Here they are in no particular order:
- Show up before ride time. I can't believe I have to say this, don't make me elaborate.
- Bring your own stuff. Tubes, Co2, tire levers, patch kit, filled water bottles and snacks are de rigueur. Then, learn how to use them. Real studs will have folding tires and an old-school frame-mounted bike pump. Nothing hurts your popularity more than frequent mooching.
- Service your ride or take it to your mechanic. Don't be the you-know-what with parts falling off mid-ride, because then other riders have to dodge them, fix them or wait around for your ambulance.
- Develop a strong stomach. If the sight of ripe, mutilated road kill makes you get dry heaves, road cycling may not be for you. If you can't stand having sweat, snot, warm runny Gu, water mixed with whatever, bike grease or rain mixed with road filth anywhere on your skin-stay home and do crossword puzzles.
- Expect to be dropped. You will be. All you don't know is how often, how soon or how much you'll sulk about it afterward.
- Be able to tolerate colorful language. Better yet, learn to use it yourself. It feels good, it makes you ride better and it will really help your attitude. I make no promises about your popularity, however.
- Have a sense of humor. Being able to laugh while enduring extreme pain is a valuable skill that is useful in real life.
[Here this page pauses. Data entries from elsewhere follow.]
Machine-learning estimates, not calculations

Formula, Symmetry, Case, Theory, Remark, Result
monoclinic HfO2, P21/c, Re on Hf's site next to Sr on Hf's site, ML-predicted HSE06 hybrid DFT, shallow levels aren't counted, charge-state transition level (0/-) referenced to the VBM 3.04 eV
monoclinic zirconium dioxide, -, N interstitial defect neighboring a vanadium interstitial defect, estimated HSE06 hybrid DFT, shallow levels aren't counted, charge-state transition level (4+/2+) referenced to the VBM 1.67 eV
3C-SiC, F-43m, Be on Si's site next to N on C's site, surrogate HSE06 hybrid DFT, shallow levels aren't counted, charge-state transition level (0/-) referenced to the VBM 0.6 eV
alpha-Al2O3, R-3c, C on O's site next to Fe on Al's site, ML-estimated HSE06 hybrid DFT, shallow levels aren't counted, charge-state transition level (-/2-) referenced to the VBM 5.33 eV
alpha-quartz silica, No. 154, Si-site Ba neighboring the O self-interstitial, estimated HSE06 hybrid DFT, shallow levels aren't counted, charge-state transition level (-/2-) referenced to the VBM 4.33 eV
We used a machine-learned model to estimate what the named method would give for every value below; these are not calculations or measurements. Some random noise has been added.

ML-predicted r2SCAN | Rh(111) on LiTaO3(10-10) (lithium niobate structure) with 1.1e15 N atoms per square centimetre trapped beneath the film (remark: not checked against measurements) | work of separation | 0.03 J/m2
ML-predicted HSE06 puts the binding energy for a complex of Re occupying one Ge site and a single H interstitial at nearest-neighbour separation in germanium (remark: all defects neutral) at about 1.7 eV.
ML-predicted HSE06 binding energy (drop in energy from two distant neutral defects to one neutral pair) for the first-neighbour pair formed by the F interstitial and Sb at a site normally held by Ge in SiGe, ordered as zinc blende (the real alloy is random): 1.3 eV.
The ML-predicted r2SCAN+rVV10 functional places the relaxed adhesion energy (work per area to split the interface, minimized over which surface keeps the impurity) for Cu(111) on WO3(010) (monoclinic tungsten trioxide structure) with 9.0e14 F atoms per square centimetre trapped beneath the film (remark: this method failed a lab check: a work of adhesion's change between two substrates) at about 0.7 J/m².
According to ML-predicted r2SCAN+rVV10, the relaxed film-substrate work of separation for an overlayer of Sn(100) on anti-anatase-type Mo2N(100) with B at a coverage of 0.80 ML at the buried interface (remark: this method has passed no lab check, and failed one on pairs that react) equals 1.6 J/m2.
For the neutral-pair binding energy (positive when the pair is more stable than its separate neutral parts) for the nearest-neighbour configuration of the S_Si substitutional defect and Se occupying one Ge site in SiGe (F-43m), the ML-predicted HSE06 value is about 2.0 eV.

Surrogate-model predictions

surrogate r2SCAN+rVV10 run on cubic FeNi3 (100) covered by cubic Ir (111) finished: work of interfacial separation = 5.3 J/m²
surrogate r2SCAN+rVV10 run on monoclinic Cu2SiSe3 (010) covered by face-centered cubic Pt (110) (remark: this method failed a lab check: work of separation) finished: work of interfacial separation = 2.4 J/m²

Machine-learning estimates, not calculations

At the ML-estimated HSE06 level, a nearest-neighbor pair of an extra, interstitial Cu atom and Zn at a Si site in α-quartz SiO2 (remark: shallow levels aren't counted) shows a 0/-1 ionization level above the VBM of 2.52 eV.
According to ML-HSE06, a complex of strontium on the zirconium site and tungsten replacing a zirconium atom in m-ZrO2 (remark: shallow levels aren't counted) has a transition level above valence band (+2/0) of 0.88 eV.
According to ML-predicted DFT-HSE06, the Al vacancy next to vanadium at an interstitial site in theta-Al$_2$O$_3$ (remark: shallow levels aren't counted) has a transition level above valence band (0/-1) of 2.6 eV.
According to estimated HSE06, Ag on Al's site next to O on N's site in wurtzite AlN (P63mc) (remark: shallow levels aren't counted) has a +1/0 level, VBM-referenced of 0.53 eV.
According to estimated HSE06, the Si_O-Y_Hf complex in monoclinic HfO2 (P21/c) (remark: shallow levels aren't counted) has a -1/-2 level relative to the VBM of 3.66 eV.
According to ML-HSE06, the Be interstitial and a single Re atom replacing Ga side by side in monoclinic Ga2O3 (remark: shallow levels aren't counted) has a transition level above valence band (+3/+2) of 2.63 eV.
According to ML-estimated HSE06, a nearest-neighbor pair of an O_C substitution and chlorine substituting for carbon in 4H-SiC (remark: shallow levels aren't counted) has a (+5/+3) level measured from the valence band maximum of 0.49 eV.
At the ML-estimated HSE06 level, Zn at a site normally held by Ti and one Br atom in place of a host O atom on neighbouring sites in anatase TiO2 (I41/amd) (remark: shallow levels aren't counted) shows a +4/+3 level relative to the VBM of 0.61 eV.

Estimates for ideal, clean interfaces

the P63/mmc MnSb(10-10)/P4mm BaTiO3(100) interface was studied in surrogate r2SCAN+rVV10 (remark: this method failed a lab check: work of separation), where its work of separation equals 0.62 J/m². the Pm-3m NbO(110)/I4/mcm Ta5Si3(110) interface was studied in surrogate r2SCAN+rVV10, where its work of separation equals 2.61 J/m². Within surrogate r2SCAN+rVV10, the Fm-3m Th(100)/P63mc CdS(10-10) interface (remark: this method failed a lab check: work of separation) is found to have a work of separation of 1.58 J/m². the Pm-3m YbPd(111)/P4/mmm TiAl(110) interface was studied in surrogate r2SCAN+rVV10, where its work of separation equals 3.09 J/m². the Cmce Ba2PdF6(100)/P-4m2 CdZnTe2(001) [zincblende (100)] interface was studied in surrogate r2SCAN+rVV10, where its work of separation equals 0.92 J/m². Within surrogate r2SCAN+rVV10, the Pnnm Zr2Se(010)/P-3m1 PtSe2(0001) interface is found to have a work of separation of 2.3 J/m². the F-43m NbFeSb(110)/Pnma BeAl2O4(100) interface was studied in surrogate r2SCAN+rVV10, where its work of separation equals 1.41 J/m². the Fm-3m Pd(100)/Pnma IrSi(010) interface was studied in surrogate r2SCAN+rVV10, where its work of separation equals 4.06 J/m². Within surrogate r2SCAN+rVV10, the Pm-3n Mo3Ga(100)/Fm-3m NbC(100) interface is found to have a work of separation of 3.03 J/m². Within surrogate r2SCAN+rVV10, the Pm-3m ZrRh3(100)/Pm-3m Cu3Au(111) interface is found to have a work of separation of 3.55 J/m². the Pm-3m VIr3(100)/Pm-3m NbIr3(100) interface was studied in surrogate r2SCAN+rVV10, where its work of separation equals 7.8 J/m². Pb(111) in contact with WO2(111) was studied in surrogate r2SCAN+rVV10 (remark: this method has passed no lab check, and failed one on pairs that react), where its work of separation equals 0.76 J/m².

It also wastes less energy than sobbing.
- If you screw up don't be too quick to say you're sorry. Don't take any crap. Unless you deserve it, and then accept it with whatever humility you can manage.
- Embrace your anger. Where is it written that certain emotions are "good" while others are "bad?" Anger has no interest in being managed; it's there to help you ride better.
- Pull your weight-don't be a constant wheel sucker. The pace line is no place for freeloaders. Take your pulls or fry yourself trying.
- No whining. The saying among my bike club buddies is "there's no whining in cycling." Of course, you will still do it. But at least know better than to expect sympathy. Sympathy takes energy that shouldn't be wasted on whiners.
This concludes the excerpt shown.